Not only that, but it is, I suspect, in part to avoid the trappings of manners that Emerson prefers long distance communication. “Moral qualities rule the world, but at short distances, the senses are despotic.” (523) Amoral manners are required to preserve beauty when we see each other at close range—better not to be at close range at all, and preserve the absolute rule of morality. This is really one of Emerson’s most anti-social essays: morality is individual, manners are social, and manners only interfere with morality.

“My gentleman gives the law where he is; he will outpray saints in chapel, outgeneral veterans in the field, and outshine all courtesy in the hall. He is good company for pirates, and good with academicians; so that it is useless to fortify yourself against him; he has the private entrance to all minds, and I could das easily exclude myself, as him.” (516)

This antisociality manifests itself also in Emerson’s brief moment of touching upon other minds skepticism. The worry of other minds skepticism is, roughly, that the consciousness of an individual is a sort of bubble, a region to which its possessor has access first-hand, and all others only second hand. But if I can never experience what lies inside the mind of another, how can I have knowledge of another’s mind?

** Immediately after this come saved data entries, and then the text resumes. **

N 2.234 8.499 8.271
H 3.053 7.896 8.393
O 7.483 10.378 8.523
O 10.62 10.829 8.596
Hf 5.587 2.089 8.769
O 6.549 6.578 8.762
O 10.016 2.087 9.044
O 4.017 3.369 8.978
O 3.02 5.76 9.008
O 2.837 11.015 8.965
O 7.558 1.856 9.122
Hf 5.068 5.266 9.148
Hf 7.642 8.358 9.194
H 1.82 8.611 9.204
O 9.32 4.49 9.643
Hf 8.798 0.329 9.77
O 0.466 6.77 9.778
Hf 4.545 10.16 9.902
O 1.083 4.344 10.079
O 8.733 6.875 10.133
O 5.949 8.674 10.23
Hf 1.187 0.03 10.296
O 5.294 0.824 10.349
O 0.877 9.331 10.641
O 1.533 1.997 10.653
O 6.276 4.43 10.73
O 8.936 9.486 10.668
Hf 10.635 3.042 10.804

A cell of the film after the reaction (3 H, 36 Hf, 1 N and 72 O atoms), relaxed in r2SCAN+rVV10:
112
Lattice="10.9357 -0.0286 -0.0295 -0.025 11.1974 -0.152 -0.031 -0.1551 10.9693" pbc="T T T"
Hf 2.171 6.082 -0.04
Hf 10.392 8.122 0.006
O 3.535 9.11 -0.033
O 4.333 6.337 0.06
O 10.378 0.925 0.288
O 7.848 0.849 0.49
Hf 8.129 5.556 0.525
O 2.181 0.294 1.044
Hf 5.151 8.157 1.036
O 4.342 2.475 1.127
O 2.854 4.496 1.117
O 1.253 7.408 1.11
O 9.218 3.986 1.169
Hf 4.892 4.484 1.312
O 5.681 10.329 1.33
Hf 6.028 1.216 1.361
O 6.613 6.683 1.404
Hf 2.012 9.322 1.401
Hf 2.35 2.344 1.487
O 9.524 6.881 1.496
Hf 9.232 10.909 1.614
O 0.535 3.33 1.785
O 10.727 9.3 1.829
O 6.449 3.159 2.108
O 3.469 8.025 2.207
O 8.243 9.379 2.553
O 7.829 0.721 2.948
Hf 10.28 4.415 3.013
O 8.168 5.225 2.966
O 5.715 8.41 3.044
O 4.949 5.319 3.131
O 5.29 0.785 3.273
Hf 9.759 7.993 3.281
O 2.363 10.007 3.261
Hf 6.525 10.257 3.326
O 2.306 2.078 3.407
O 10.3 0.113 3.498
Hf 6.71 6.634 3.518
Hf 7.301 3.55 3.827
O 10.762 6.269 3.83
O 9.209 2.967 3.926
Hf 3.793 8.403 4.192
O 8.16 7.557 4.439
Hf 1.032 10.738 4.533
O 0.739 4.173 4.637
O 2.761 6.628 4.704
Hf 8.968 1.004 4.836
O 0.012 8.953 4.767
O 4.129 3.214 5.049
O 5.083 10.075 5.027
Hf 4.961 1.404 5.078
O 6.569 5.029 5.054
Hf 4.272 5.299 5.147
O 5.336 7.162 5.124
O 7.456 10.789 5.11
O 6.854 2.146 5.176
O 0.364 1.456 5.298
Hf 1.972 2.722 5.261
O 3.003 0.786 5.536
O 2.715 9.226 5.602
Hf 0.905 6.036 5.673
O 9.713 10.809 6.125
O 2.576 4.708 6.404
O 10.239 6.947 6.447
O 9.159 2.195 6.59
Hf 6.756 6.314 6.722
Hf 6.462 10.034 6.678
O 1.158 10.659 6.705
Hf 10.682 8.99 6.843
Hf 3.225 10.622 6.859
O 7.252 8.257 7.023
O 5.185 0.78 7.141
O 4.87 5.595 7.077
H 2.507 7.982 7.142
H 2.864 5.224 7.205
N 1.542 7.68 7.241
Hf 10.791 1.112 7.29
O 8.393 5.242 7.257
O 1.608 2.245 7.386
O 0.408 4.841 7.612
O 4.756 9.511 7.8
Hf 8.376 3.337 8.087
O 6.342 3.745 8.119
H 1.468 7.276 8.182
Hf 10.007 6.096 8.366
O 9.634 8.271 8.428
O 7.428 10.346 8.465
O 10.56 10.859 8.634
Hf 5.497 2.005 8.72
Hf 1.916 3.687 8.756
O 6.483 6.572 8.753
O 2.861 10.94 8.889
O 7.476 1.723 8.989
O 9.964 2.093 9.001
O 2.907 5.519 8.998
O 3.959 3.257 9.053
Hf 5.018 5.206 9.135
Hf 7.653 8.332 9.154
Hf 8.767 0.286 9.748
O 9.144 4.4 9.678
O 0.46 6.771 9.754
Hf 4.594 10.076 9.757
O 8.684 6.832 10.125
Hf 1.193 0.054 10.208
O 5.997 8.67 10.24
O 5.301 0.729 10.301
O 1.546 2.13 10.301
O 0.85 4.432 10.319
O 0.888 9.379 10.559
O 6.24 4.44 10.734
O 8.89 9.557 10.671
Hf 10.477 2.988 10.856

Much like in the essay I discussed yesterday, Emerson offers a resolution to the problem. The gentleman “has the private entrance to all minds”—the gentleman, in short, is not plagued by this skepticism. But this invocation of the gentleman comes at the start of Emerson’s essay, before the major reversal comes. I place this reversal at the point where Emerson says, “The persons who constitute the natural aristocracy, are not found in the actual aristocracy.” (527) But even more than the failure of society to pick out its gentlemen, there may be a paucity of gentlemen altogether, indeed there may be a total absence. For the gentleman here is another of Emerson’s fantasies, alongside the scholar in “The American Scholar”, for instance. The best we mortals are allowed is to “sit apart as the gods, talking from peak to peak all round Olympus.” We do not get a resolution to this skepticism; we must leave the island of consciousness inviolate.